REQUIRED WORK: Copy precisely the first line of the material below and every later line, stopping with the line that contains "C 1.081 1.082 9.781".

EXERCISE DATA:
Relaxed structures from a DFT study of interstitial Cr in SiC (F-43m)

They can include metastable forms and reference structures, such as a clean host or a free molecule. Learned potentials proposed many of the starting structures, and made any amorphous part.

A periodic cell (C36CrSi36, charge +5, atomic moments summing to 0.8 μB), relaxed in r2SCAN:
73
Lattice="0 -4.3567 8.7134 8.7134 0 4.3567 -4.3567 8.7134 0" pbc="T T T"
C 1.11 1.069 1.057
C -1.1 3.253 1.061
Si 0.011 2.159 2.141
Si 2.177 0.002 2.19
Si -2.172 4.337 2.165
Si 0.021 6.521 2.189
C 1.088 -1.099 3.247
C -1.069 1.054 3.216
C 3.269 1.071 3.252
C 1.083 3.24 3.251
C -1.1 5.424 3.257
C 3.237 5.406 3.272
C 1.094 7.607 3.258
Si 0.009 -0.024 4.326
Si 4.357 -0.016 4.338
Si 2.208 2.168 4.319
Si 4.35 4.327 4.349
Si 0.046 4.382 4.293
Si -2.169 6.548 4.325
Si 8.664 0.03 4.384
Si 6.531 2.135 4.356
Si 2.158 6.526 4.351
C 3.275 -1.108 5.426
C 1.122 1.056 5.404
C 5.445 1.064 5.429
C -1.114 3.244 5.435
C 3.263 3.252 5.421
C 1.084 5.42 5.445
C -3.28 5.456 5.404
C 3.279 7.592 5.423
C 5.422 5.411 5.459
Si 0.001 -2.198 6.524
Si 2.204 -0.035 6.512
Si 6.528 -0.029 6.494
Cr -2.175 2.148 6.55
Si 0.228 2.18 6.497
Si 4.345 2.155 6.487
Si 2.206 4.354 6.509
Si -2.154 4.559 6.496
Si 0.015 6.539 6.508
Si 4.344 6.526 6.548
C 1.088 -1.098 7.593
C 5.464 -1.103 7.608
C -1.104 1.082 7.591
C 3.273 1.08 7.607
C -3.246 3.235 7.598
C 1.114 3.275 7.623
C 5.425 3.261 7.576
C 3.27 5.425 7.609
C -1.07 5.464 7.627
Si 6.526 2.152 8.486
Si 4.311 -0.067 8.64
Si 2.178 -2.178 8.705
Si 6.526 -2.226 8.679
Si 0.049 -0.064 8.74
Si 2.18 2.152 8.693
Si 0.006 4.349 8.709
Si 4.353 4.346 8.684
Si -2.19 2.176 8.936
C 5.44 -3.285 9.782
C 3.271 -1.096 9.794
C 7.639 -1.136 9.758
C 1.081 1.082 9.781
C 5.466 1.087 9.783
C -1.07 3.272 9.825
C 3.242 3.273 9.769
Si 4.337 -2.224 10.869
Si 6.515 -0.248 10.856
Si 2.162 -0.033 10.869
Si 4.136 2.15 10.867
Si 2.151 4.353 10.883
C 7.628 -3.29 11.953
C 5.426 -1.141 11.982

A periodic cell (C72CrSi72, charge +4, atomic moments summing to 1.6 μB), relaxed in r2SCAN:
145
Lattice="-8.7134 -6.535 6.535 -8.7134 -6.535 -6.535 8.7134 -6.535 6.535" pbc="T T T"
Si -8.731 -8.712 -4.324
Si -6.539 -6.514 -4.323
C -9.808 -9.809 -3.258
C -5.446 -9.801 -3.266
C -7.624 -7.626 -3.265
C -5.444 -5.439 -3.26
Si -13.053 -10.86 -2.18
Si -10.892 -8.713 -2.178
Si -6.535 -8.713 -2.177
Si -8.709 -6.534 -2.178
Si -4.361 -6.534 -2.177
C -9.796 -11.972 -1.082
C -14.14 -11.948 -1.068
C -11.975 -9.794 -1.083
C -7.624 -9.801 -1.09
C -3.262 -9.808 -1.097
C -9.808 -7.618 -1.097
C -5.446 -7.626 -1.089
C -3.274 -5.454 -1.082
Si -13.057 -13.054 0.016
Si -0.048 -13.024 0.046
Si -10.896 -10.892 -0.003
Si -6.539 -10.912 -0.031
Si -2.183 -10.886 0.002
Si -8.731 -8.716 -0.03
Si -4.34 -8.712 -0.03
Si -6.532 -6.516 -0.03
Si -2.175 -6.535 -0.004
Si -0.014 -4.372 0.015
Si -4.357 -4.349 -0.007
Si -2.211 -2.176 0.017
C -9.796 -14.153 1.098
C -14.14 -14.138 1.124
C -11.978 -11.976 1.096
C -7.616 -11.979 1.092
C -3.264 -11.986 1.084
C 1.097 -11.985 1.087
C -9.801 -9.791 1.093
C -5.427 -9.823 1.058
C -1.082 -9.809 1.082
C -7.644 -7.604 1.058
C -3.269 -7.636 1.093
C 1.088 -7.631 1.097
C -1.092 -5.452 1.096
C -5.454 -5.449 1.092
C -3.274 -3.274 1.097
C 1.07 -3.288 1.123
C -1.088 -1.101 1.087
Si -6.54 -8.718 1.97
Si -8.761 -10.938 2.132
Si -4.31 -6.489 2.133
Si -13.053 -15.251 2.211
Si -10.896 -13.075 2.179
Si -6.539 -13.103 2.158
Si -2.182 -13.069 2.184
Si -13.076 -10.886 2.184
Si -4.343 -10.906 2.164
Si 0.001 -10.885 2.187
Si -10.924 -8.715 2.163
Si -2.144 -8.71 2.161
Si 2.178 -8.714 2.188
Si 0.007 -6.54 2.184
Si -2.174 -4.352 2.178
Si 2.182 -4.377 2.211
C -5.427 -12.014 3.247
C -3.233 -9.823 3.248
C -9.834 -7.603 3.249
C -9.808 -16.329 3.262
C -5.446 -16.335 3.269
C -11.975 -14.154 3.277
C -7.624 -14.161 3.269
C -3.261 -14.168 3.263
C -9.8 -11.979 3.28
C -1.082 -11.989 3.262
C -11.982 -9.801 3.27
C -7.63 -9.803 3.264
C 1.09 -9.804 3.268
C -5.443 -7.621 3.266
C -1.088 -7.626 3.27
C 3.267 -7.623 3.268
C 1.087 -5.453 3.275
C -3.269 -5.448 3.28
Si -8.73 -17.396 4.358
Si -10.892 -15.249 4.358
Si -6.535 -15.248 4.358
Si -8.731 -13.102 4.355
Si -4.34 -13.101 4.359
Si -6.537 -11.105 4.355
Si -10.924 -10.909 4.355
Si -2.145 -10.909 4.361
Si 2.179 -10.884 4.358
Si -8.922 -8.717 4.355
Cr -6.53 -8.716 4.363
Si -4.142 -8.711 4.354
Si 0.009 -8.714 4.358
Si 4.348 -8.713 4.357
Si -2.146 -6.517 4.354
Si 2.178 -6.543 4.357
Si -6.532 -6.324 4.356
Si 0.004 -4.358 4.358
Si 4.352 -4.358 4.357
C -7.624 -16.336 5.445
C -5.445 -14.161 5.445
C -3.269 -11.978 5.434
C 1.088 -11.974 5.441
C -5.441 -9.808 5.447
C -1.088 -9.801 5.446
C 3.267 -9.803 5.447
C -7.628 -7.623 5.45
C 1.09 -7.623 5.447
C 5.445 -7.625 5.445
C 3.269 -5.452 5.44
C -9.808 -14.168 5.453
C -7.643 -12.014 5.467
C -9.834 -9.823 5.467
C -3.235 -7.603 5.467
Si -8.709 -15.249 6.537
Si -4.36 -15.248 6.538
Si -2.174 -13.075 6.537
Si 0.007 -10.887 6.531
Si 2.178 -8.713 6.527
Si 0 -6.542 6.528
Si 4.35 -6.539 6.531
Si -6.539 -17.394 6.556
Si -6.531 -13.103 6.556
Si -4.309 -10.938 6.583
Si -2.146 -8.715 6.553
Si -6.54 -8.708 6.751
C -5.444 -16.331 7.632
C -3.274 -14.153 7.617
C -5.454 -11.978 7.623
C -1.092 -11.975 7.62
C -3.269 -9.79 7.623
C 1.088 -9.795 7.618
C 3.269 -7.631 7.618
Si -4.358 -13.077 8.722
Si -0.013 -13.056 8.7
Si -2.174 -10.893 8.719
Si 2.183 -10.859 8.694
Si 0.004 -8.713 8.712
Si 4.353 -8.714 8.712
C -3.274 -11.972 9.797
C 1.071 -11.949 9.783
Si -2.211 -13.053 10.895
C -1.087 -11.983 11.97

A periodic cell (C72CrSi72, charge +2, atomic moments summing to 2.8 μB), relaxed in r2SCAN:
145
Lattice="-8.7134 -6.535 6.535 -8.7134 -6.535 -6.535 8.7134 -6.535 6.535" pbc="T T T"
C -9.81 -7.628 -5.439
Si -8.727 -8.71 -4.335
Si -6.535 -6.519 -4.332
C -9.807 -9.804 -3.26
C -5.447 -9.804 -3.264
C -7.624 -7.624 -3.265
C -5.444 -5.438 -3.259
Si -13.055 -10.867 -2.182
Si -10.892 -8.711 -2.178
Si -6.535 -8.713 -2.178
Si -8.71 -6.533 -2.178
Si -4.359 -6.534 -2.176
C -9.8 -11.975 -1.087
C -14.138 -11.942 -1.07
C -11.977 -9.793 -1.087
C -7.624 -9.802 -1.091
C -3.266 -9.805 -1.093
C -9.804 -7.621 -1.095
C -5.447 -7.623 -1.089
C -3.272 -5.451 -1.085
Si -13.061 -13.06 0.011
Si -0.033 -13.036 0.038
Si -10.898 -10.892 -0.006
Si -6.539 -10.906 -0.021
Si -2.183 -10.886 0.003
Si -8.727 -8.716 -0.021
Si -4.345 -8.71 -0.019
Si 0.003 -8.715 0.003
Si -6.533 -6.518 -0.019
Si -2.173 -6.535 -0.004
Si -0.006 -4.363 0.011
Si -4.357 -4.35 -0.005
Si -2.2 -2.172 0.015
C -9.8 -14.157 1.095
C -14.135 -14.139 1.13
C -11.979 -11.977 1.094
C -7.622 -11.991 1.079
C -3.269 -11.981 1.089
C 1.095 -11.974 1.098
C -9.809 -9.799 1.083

WRITTEN SOLUTION:
Relaxed structures from a DFT study of interstitial Cr in SiC (F-43m)

They can include metastable forms and reference structures, such as a clean host or a free molecule. Learned potentials proposed many of the starting structures, and made any amorphous part.

A periodic cell (C36CrSi36, charge +5, atomic moments summing to 0.8 μB), relaxed in r2SCAN:
73
Lattice="0 -4.3567 8.7134 8.7134 0 4.3567 -4.3567 8.7134 0" pbc="T T T"
C 1.11 1.069 1.057
C -1.1 3.253 1.061
Si 0.011 2.159 2.141
Si 2.177 0.002 2.19
Si -2.172 4.337 2.165
Si 0.021 6.521 2.189
C 1.088 -1.099 3.247
C -1.069 1.054 3.216
C 3.269 1.071 3.252
C 1.083 3.24 3.251
C -1.1 5.424 3.257
C 3.237 5.406 3.272
C 1.094 7.607 3.258
Si 0.009 -0.024 4.326
Si 4.357 -0.016 4.338
Si 2.208 2.168 4.319
Si 4.35 4.327 4.349
Si 0.046 4.382 4.293
Si -2.169 6.548 4.325
Si 8.664 0.03 4.384
Si 6.531 2.135 4.356
Si 2.158 6.526 4.351
C 3.275 -1.108 5.426
C 1.122 1.056 5.404
C 5.445 1.064 5.429
C -1.114 3.244 5.435
C 3.263 3.252 5.421
C 1.084 5.42 5.445
C -3.28 5.456 5.404
C 3.279 7.592 5.423
C 5.422 5.411 5.459
Si 0.001 -2.198 6.524
Si 2.204 -0.035 6.512
Si 6.528 -0.029 6.494
Cr -2.175 2.148 6.55
Si 0.228 2.18 6.497
Si 4.345 2.155 6.487
Si 2.206 4.354 6.509
Si -2.154 4.559 6.496
Si 0.015 6.539 6.508
Si 4.344 6.526 6.548
C 1.088 -1.098 7.593
C 5.464 -1.103 7.608
C -1.104 1.082 7.591
C 3.273 1.08 7.607
C -3.246 3.235 7.598
C 1.114 3.275 7.623
C 5.425 3.261 7.576
C 3.27 5.425 7.609
C -1.07 5.464 7.627
Si 6.526 2.152 8.486
Si 4.311 -0.067 8.64
Si 2.178 -2.178 8.705
Si 6.526 -2.226 8.679
Si 0.049 -0.064 8.74
Si 2.18 2.152 8.693
Si 0.006 4.349 8.709
Si 4.353 4.346 8.684
Si -2.19 2.176 8.936
C 5.44 -3.285 9.782
C 3.271 -1.096 9.794
C 7.639 -1.136 9.758
C 1.081 1.082 9.781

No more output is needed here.